[en] Given an input video sequence, whose frames depict the same scene at different times, the background estimation problem consists in generating a model of the scene background, free of the foreground elements occluding it. In this thesis, we are interested in a unimodal variant of this problem, whose resulting background model is a single image. To date, background estimation, that is often confused with background subtraction, has been marginally explored. The simplest method, called the temporal median filter, consists in computing the median pixel value in each pixel position. While it produces excellent results for basic scenes, it relies on the strong assumption that the background is observed more than half of the time in each pixel position. As this assumption is rarely met in complex video sequences, such as the ones containing a large amount of foreground elements, or subject to background motion and/or intermittent motion, the temporal median filter usually fails to generate a clean background image for realistic scenes.

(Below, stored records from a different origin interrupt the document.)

Formula; Symmetry; System; Method; Remark; Result
rock-salt YSe; Fm-3m; r2SCAN structure; LAK + Boltzmann transport with a constant mean free path; "the same calculation in r2SCAN missed its lab check; the lattice has imaginary phonons at 295 K in one or more functionals"; "apparent carrier density from the size of the mean Hall coefficient at 295 K 2.61 ×10²² cm⁻³; Hall mobility at 295 K per nm of mean free path 2.24 cm²/(V s)"
Mo(CO)₆ on the (321) surface of molybdenum; -; -; detailed balance with unit sticking on RPBE//rev-vdW-DF2; "the same calculation in rev-vdW-DF2 missed its lab check on binding energies; some starts fell apart, so it may be short-lived"; "log10 of the desorption rate constant in s⁻¹ (200 °C) -6.5; log10 of the desorption rate constant in s⁻¹ (300 °C) -1.9; log10 of the desorption rate constant in s⁻¹ (400 °C) 1.3"
Ru(cyclo[C(CH2CH2)CHCHCHCH])(EtCp) adsorbed on Ru(10-11); -; -; rev-vdW-DF2; "this method missed its lab check; some starts fell apart, so it may be short-lived"; formation energy (against Ru(s), CH4(g) and H2(g)) 10.58 eV
monoclinic ZrO₂; P2₁/c, #14; point defect B_{Zr}, charge state -1, off-site B (interstitial–vacancy-like), free-carrier scattering neglected, defect concentration 1×10²⁰ cm⁻³, directionally averaged; PBEsol (partly with r²SCAN force constants) + T-matrix and Boltzmann transport; "the same calculation in r2SCAN missed its lab check on dopants that give free carriers; the defect's scattering is probably a little low; the host's anharmonic force constants fit less well than usual"; "lattice thermal conductivity at 300 K (free paths limited by boundaries to 20 nm) 4.30 W/(m K); lattice thermal conductivity at 300 K (free paths limited by boundaries to 100 nm) 5.95 W/(m K); lattice thermal conductivity at 300 K (free paths limited by boundaries to 1000 nm) 7.67 W/(m K)"
antiparallel bilayer of CdI2-type PbCl2 on InSe sliding from AbbA BaC to AbbA CbA stacking; -; stacking sequence read from the bottom up, capital letters denote anions, lattice-matched by strain; DFT (LDA); "not checked against measurements; the LDA lacks long-range dispersion"; interlayer binding energy (in AbbA BaC stacking) 8.25 meV/Å²
[Cr(H₃SiO₄)(H₂O)₅]²⁺ dissolved in water; -; "octahedral, quartet, ligand bound by 1 O, protonated at O ×3; ligand, in any protonation state: silicate"; B3LYP-D4/C-PCM with no outer waters; -; "O-H bond length of the most positive H 0.973 Å; zero-point energy 461.3 kJ/mol; coordination number of Cr 6"
α-cristobalite SiO₂(101) surface with 4.9 single silanols/nm²; -; "etch step (*O)3ZrF + HF(g) → (*O)2ZrF2···*OH (HF adding across the Zr-O back bond; Zr in place of the reacting Si atom), 1.63 nm² slab model"; HSE06-D3(BJ)//r²SCAN+rVV10; not checked against measurements; "reaction energy (from the separated reactants to the product) -0.78 eV; reaction energy (from the separated reactants to the product, at the best site found) -1.24 eV"
surface step Ta(CH₃)I₄* + H* ⟶ TaI₄* + CH₄* on Al₃Ta(110) terminated by Al; -; -; optB88-vdW//rev-vdW-DF2; the same calculation in rev-vdW-DF2 missed its lab check; activation barrier from the separately adsorbed reactants 0.74 eV
amorphous phase of In-Ga-Zn-O with 1:3:2 cation stoichiometry; -; "O atom (bonded to 1 In, 1 Ga and 1 Zn; 2.62 Å from the defect) at an O vacancy (charge +2; the missing O was bonded to 2 In and 2 Zn; nearest metals In at 2.0 Å, In at 2.2 Å, Zn at 2.7 Å, Zn at 3.2 Å and Zn at 3.7 Å)"; LAK on r²SCAN geometries; "such values missed their lab check; a learned potential made the glass"; quadrupole coupling C_Q of ¹⁷O 5.76 MHz
gaseous SiClBrI; -; name: bromochloroiodosilyl radical; binary-encounter-Bethe (BEB) theory on Hartree-Fock orbitals with an ωB97M-V threshold; not checked against measurements; "total electron-impact ionization cross section at 10 eV 0.214 Å²; total electron-impact ionization cross section at 12 eV 0.899 Å²; total electron-impact ionization cross section at 15 eV 3.14 Å²; total electron-impact ionization cross section at 20 eV 7.01 Å²; total electron-impact ionization cross section at 30 eV 11.6 Å²; total electron-impact ionization cross section at 50 eV 14.6 Å²"
a-InGaZnO₄ (low density, 5.24 g/cc); -; 96 O atoms, quenched structure 2, no defects; HSE06 on r²SCAN geometries; "such values missed their lab check; a learned potential made the glass"; "mean size of the quadrupole coupling C_Q of ¹⁷O (over all) 4.02 MHz; mean size of the quadrupole coupling C_Q of ¹⁷O (over the 55 bonded to 3 metals) 4.88 MHz; mean size of the quadrupole coupling C_Q of ¹⁷O (over the 41 bonded to 4 metals) 2.87 MHz"
aqueous reaction with reactants SiF₃(CH₃) and H₂O and products CH₄ and SiF₃(OH); -; 1 M in pure H2O, no dissociation, no explicit solvent waters; ωB97M-V/C-PCM//B3LYP-D4; checked against only a few measurements; Gibbs energy of reaction at 25 °C -90.8 kJ/mol
hexagonal V₂CAs; P6₃/mmc, #194; r2SCAN-relaxed structure; r²SCAN+SOC; -; "ballistic conductance per area (across the (0001) plane) 0.751 ×10¹⁵ S/m²; ballistic conductance per area (across the (10-10) plane) 0.592 ×10¹⁵ S/m²; ballistic conductance per area (across the (11-20) plane) 0.591 ×10¹⁵ S/m²; ballistic conductance per area (across the (10-11) plane) 0.600 ×10¹⁵ S/m²"
CH2CHCHC adsorbed on Al-terminated θ-CuAl2(001); -; -; r²SCAN+rVV10//rev-vdW-DF2; the same calculation in rev-vdW-DF2 missed its lab check; formation energy (against CH4(g) and H2(g)) 4.50 eV
otherwise clean GaN(10-10); -; "reaction NH3(g) + CH3* → NH2* + CH4(g) (exchange with a surface group; the molecule's H atom bonds to the surface group's C atom, and the rest of the molecule stays on the surface) at a surface Al atom next to N, a neighbouring N bears H, 1.32 nm² cell"; ωB97M-V//r²SCAN+rVV10; not checked against measurements; "adsorption energy before reaction (negative if bound) -1.70 eV; reaction energy (from the separated reactants to the separated products) -0.84 eV; reaction energy (from the separated reactants to the adsorbed products, before desorption) -1.13 eV; desorption energy of the gaseous product 0.29 eV"
Pca2₁ HfO₂ with 12.5% Y on cation sites and 6.25% F on anion sites; -; fully relaxed, single Hf₂₈Y₄O₆₀F₄ SQS; r²SCAN+rVV10; not checked against measurements; "lattice constant a 5.258 Å; lattice constant b 5.064 Å; lattice constant c 5.100 Å"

In this thesis, we propose LaBGen, a new background estimation method built upon the temporal median filter while improving its robustness. It is mainly based on the idea that, if we had an information indicating for a given frame which pixels are in motion, we could filter out foreground pixel values considered during median computations, and relax the need to observe the background more than half of the time. After describing and justifying the design of LaBGen, we test the relevance of the motion detection performed by different popular background subtraction algorithms for our task. It turns out that the simple frame difference algorithm enables LaBGen to achieve its best performance. For this reason, we integrate this algorithm in LaBGen-P, another of our methods that improves LaBGen by avoiding some artifacts that it sometimes introduces into the generated background images. In addition to achieving a better performance than many sophisticated state-of-the-art methods, while having a much lower run time, LaBGen and LaBGen-P were ranked first in the international IEEE Scene Background Modeling Contest organized in 2016.

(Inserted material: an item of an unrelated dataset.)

rev-vdW-DF2 predicts that an adlayer of iPr-dad on Co(0001) (1.33 nm² cell, iPr-dad: 1,4-diisopropyl-1,4-diazabutadiene) (remark: not checked against measurements) has a ΔE_ads per adsorbate (mean, 0.8 nm^-2, negative = exothermic) of -2.62 eV, a ΔE_ads per adsorbate (mean, 1.5 nm^-2, negative = exothermic) of -2.54 eV and a ΔE_ads per adsorbate (mean, 2.3 nm^-2, negative = exothermic) of -1.96 eV.
optB88-vdW//r²SCAN+rVV10 predicts that the reaction AlCl3 → AlCl2* + Cl* at a full inhibitor layer of (dimethylamino)trimethylsilane (bound by SiMe3(NMe2) → SiC5H14N* + ½ H2; 2.0 per nm²) on bare W(110) (1.48 nm² cell) (remark: not checked against measurements; other bonds change too; the inhibitors move aside, over an unknown barrier) has a ΔE, separated reactants → adsorbed products of -2.09 eV.
transition-state theory on rev-vdW-DF2//r²SCAN+rVV10 predicts that the reaction Ru(tmm)(CO)3 → Ru(tmm)(CO)2* + CO (Ru(tmm)(CO)3 = tricarbonyl(trimethylenemethane)ruthenium) at a full inhibitor layer of butyl(dimethylamino)dimethylsilane (bound by SiMe2(nBu)(NMe2) + H* → SiC6H15* + C2H7N; 2.1 per nm²), less one molecule per cell, on amorphous SiO₂ with 4.1 OH per 100 Å² of surface (1.45 nm² cell, gas at 10 Pa) (remark: not checked against measurements; one patch of a glass that a learned potential made; the slab has a lower form; with estimated vibrations) has a log10(r_net / s⁻¹) per site at 150 °C, competing reactions neglected of -16.6, a log10(r_net / s⁻¹) per site at 250 °C, competing reactions neglected of -13.7 and a log10(r_net / s⁻¹) per site at 350 °C, competing reactions neglected of -11.8.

Thereafter, we study the relationship between the performance of motion detection, and the performance of our methods. Although we do not find an obvious correlation between both, we make the assumption upon previous experimental evidence that a temporally memoryless motion detection is the most relevant for LaBGen. Unlike a temporally aware motion detection that does not ignore the temporal information history, a temporally memoryless approach detects motion between two frames without relying on additional past frames. Based on this hypothesis, we design LaBGen-OF, a variant of LaBGen that leverages temporally memoryless optical flow algorithms (i.e. that determine the displacement of each pixel from one frame to another). A consecutive performance study highlights that LaBGen-OF always performs better than LaBGen embedded with different temporally aware motion detection algorithms. Even better, LaBGen-OF is ranked number 2 over 30 on the popular SBMnet background estimation dataset, and takes the lead in 2 categories over 8.

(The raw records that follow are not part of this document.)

Calculated properties

hcp Ru(101̄0) with 4.3 × 10¹⁴ Cl atoms/cm², randomly deposited and annealed (mean of 2 samples, cut with its top layer 0.78 Å above the next, 92 Å² surface cell) was studied in LAK + Boltzmann transport (remark: the same calculation in r2SCAN missed its lab check), where its diffuse scattering fraction 1 - p (0 for specular scattering) equals 0.730, its thickness-normalized surface resistivity contribution, Δρ·t per surface, thick film, current-direction average equals 4.93 μΩ cm nm, its dρ/d(1/t) per surface in the thick-film limit, J ∥ [12̄10] equals 6.32 μΩ cm nm and its dρ/d(1/t) per surface in the thick-film limit, J ∥ [0001] equals 3.54 μΩ cm nm.
Within ωB97M-V//ωB97X-D3(BJ), the gas-phase ion-pair formation e⁻ + MoCpBr → MoCp⁺ + Br⁻ + e⁻ (remark: not checked against measurements) is found to have a thermochemical threshold at 0 K of 7.13 eV.
hcp Pb (space group P63/mmc) (r2SCAN structure) was studied in PBEsol + Boltzmann transport with a constant mean free path (remark: not checked against measurements), where its orbital MR (B ⊥ I, Bλ = 100 T nm, three-axis average) equals 1.4 %, its orbital MR (B ⊥ I, Bλ = 1000 T nm, three-axis average) equals 28 %, its orbital Δρ∥/ρ0 averaged over three axes at Bℓ = 100 T·nm equals 0.77 % and its orbital Δρ∥/ρ0 averaged over three axes at Bℓ = 1000 T·nm equals 13 %.
Within transition-state theory on rev-vdW-DF2//r²SCAN+rVV10, tricarbonyl(trimethylenemethane)ruthenium adsorbed on a full inhibitor layer of bis(dimethylamino)dimethylsilane (bound by SiMe2(NMe2)2 → SiC4H12N* + C2H6N*; 1.1 per nm²) on bare TiN(100) surface (1.78 nm² cell) (remark: not checked against measurements; its electronic state is in doubt; with estimated vibrations) is found to have an Arrhenius E_des for intact molecular desorption at 250 °C of 0.57 eV, a common logarithm of k_des in s⁻¹ for the molecularly adsorbed species leaving intact at 150 °C of 10.7, a common logarithm of k_des in s⁻¹ for the molecularly adsorbed species leaving intact at 250 °C of 12.0 and a common logarithm of k_des in s⁻¹ for the molecularly adsorbed species leaving intact at 350 °C of 12.9.
Within HSE06 ΔSCF on r²SCAN+rVV10 geometries, a C atom (bonded to 2 H, C and Ga; one of 3 alike) of intact adsorbed GaEt3 on amorphous Al2O3 with 7.2 OH per nm² (coverage 0.90 per nm²) (remark: not checked against measurements; one small patch, and a learned potential made the glass; the surface is metastable, as it has a lower form) is found to have a core-level C 1s binding-energy shift (relative to C bonded to 2 H, C and Ga in gaseous GaEt3) of -1.15 eV.
Within transition-state theory on r²SCAN+rVV10, the reaction O-H* + MoOCl4 → O-MoOCl3* + HCl on amorphous Si₂N₂O (1.7 NH₂/nm², 3.4 OH/nm², 3.4 NH/nm²) (1.18 nm² cell, gas at 10 Pa) (remark: not checked against measurements; its edge-sharing tetrahedra may be unusually reactive; one patch of a glass that a learned potential made; the adsorbed by-product has given its proton to another atom; the slab has a lower form) is found to have an Ea for desorption of the gaseous product (Arrhenius, 250 °C) of 0.55 eV, a log₁₀ of the Arrhenius prefactor for desorption of the gaseous reaction product, in s⁻¹, at 250 °C of 16.6 and a log10 of the rate coefficient for desorption of the gaseous product in s⁻¹ at 250 °C of 11.3.
the gas-phase silylation Mo(CH2CHCH2)Cp(CO)2 + Si2H6 → Mo(SiH3)Cp(CO)2 + SiH3CH2CHCH2 was studied in PBE0-D3(BJ)//ωB97X-D3(BJ) (remark: not checked against measurements), where its Δ‡H at 298 K (singlet PES, referenced to separated reactants) equals 177.8 kJ/mol.
Within PBEsol ΔSCF on r²SCAN+rVV10 geometries, a Ru atom (in C14H17Ru; bonded to 10 C) of the adsorbed product of the step Ru(EtCp)2 → C14H17Ru* + H* (Ru(EtCp)2 dissociates at a C-H bond of an ethyl's CH3) on bare Ir(111) (coverage 0.98 per nm²) (remark: its lab check passed, but had no case like this; its calibration, in a metal, may not carry over; the product may have lower forms; a charge-transfer final state, so the main line may lie higher; less sure for a transition metal in a compound) is found to have a Ru 3d5/2 core-electron binding energy (CEBE) from EF on a scale anchored to one measured line of 280.05 eV.
Within ωB97X-D3(BJ), gaseous RuBr2⁺ (quartet, cation of: ruthenium dibromide) (remark: a ground state's spin is unsure) is found to have a harm. freq. (mode 1/3, ascending) of 79 cm^-1, a harm. freq. (mode 2/3, ascending) of 337 cm^-1 and a harm. freq. (mode 3/3, ascending) of 362 cm^-1.
Within optB88-vdW//r²SCAN+rVV10, RuO4 adsorbed on a full inhibitor layer of acetic acid (bound by AcOH + OH* → C2H3O2* + H2O; 3.4 per nm²), less one molecule per cell, on a-SiO₂ slab with 4.1 surface OH per nm² (1.45 nm² cell) (remark: not checked against measurements; one patch of a glass that a learned potential made; the slab has a lower form) is found to have an adsorption energy for molecular (undissociated) adsorption, negative if favourable of -0.56 eV.
gaseous Al(tBu)Cl2 (name: (tert-butyl)dichloroaluminium) was studied in binary-encounter-Bethe (BEB) theory on Hartree-Fock orbitals with an ωB97M-V threshold (remark: not checked against measurements), where its electron-impact TICS at 10 eV equals 0.0565 Å², its electron-impact TICS at 12 eV equals 0.370 Å², its electron-impact TICS at 15 eV equals 1.95 Å², its electron-impact TICS at 20 eV equals 6.48 Å², its electron-impact TICS at 30 eV equals 12.9 Å² and its electron-impact TICS at 50 eV equals 18.1 Å².
Within r²SCAN+rVV10, hexafluoroacetylacetone (enol) adsorbed on amorphous InGaZnO4 with 6.9 OH per nm² (coverage 0.86 per nm², intact) (remark: not checked against measurements; one small patch, and a learned potential made the glass; the surface is metastable, as it has a lower form; at best metastable, as a reacted form is lower in r2SCAN+rVV10; a bond of the surface opens) is found to have an energy of adsorption, negative when adsorption is favorable of -1.36 eV.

These promising results lead us to push the temporally memoryless even further. For this purpose, we propose two homemade intra-frame motion detection algorithms that leverage semantic segmentation (i.e. a segmentation indicating which object is currently depicted in a given pixel) to determine the possibility of observing motion from spatial information only. Afterwards, we integrate those algorithms into a new variant of LaBGen-P, called LaBGen-P-Semantic, and determine their relevance to our task. In addition to validate the use of intra-frame motion detection algorithms, a performance evaluation shows that LaBGen-P-Semantic performs better than LaBGen and LaBGen-P, and takes the lead in 3 other SBMnet categories.
Finally, an additional contribution of this thesis lies in the performance evaluation subfield. Indeed, as most evaluation methodologies and datasets are used blindly without ever being questioned, we describe and analyze them in depth in order to determine whether such trust is justified. It turns out that some evaluation tools are mathematically inaccurate, and/or redundant, and/or not well correlated with what the visual perception of a human considers as an acceptable background image. In addition, the public implementations of some of those tools return erroneous results. We thus revisit the performance evaluation paradigms used in background estimation, review the problems, and provide possible solutions. Furthermore, as no methodology to assess online background estimation methods (i.e. generating a background image after each frame of the input video sequence) has been proposed to date, we provide insights into how to evaluate such methods. Our proposal is based on paradigms borrowed from the video quality assessment field, and a proof of concept shows that it is able to discriminate the performance of two different online methods that traditional evaluation tools consider to be identical.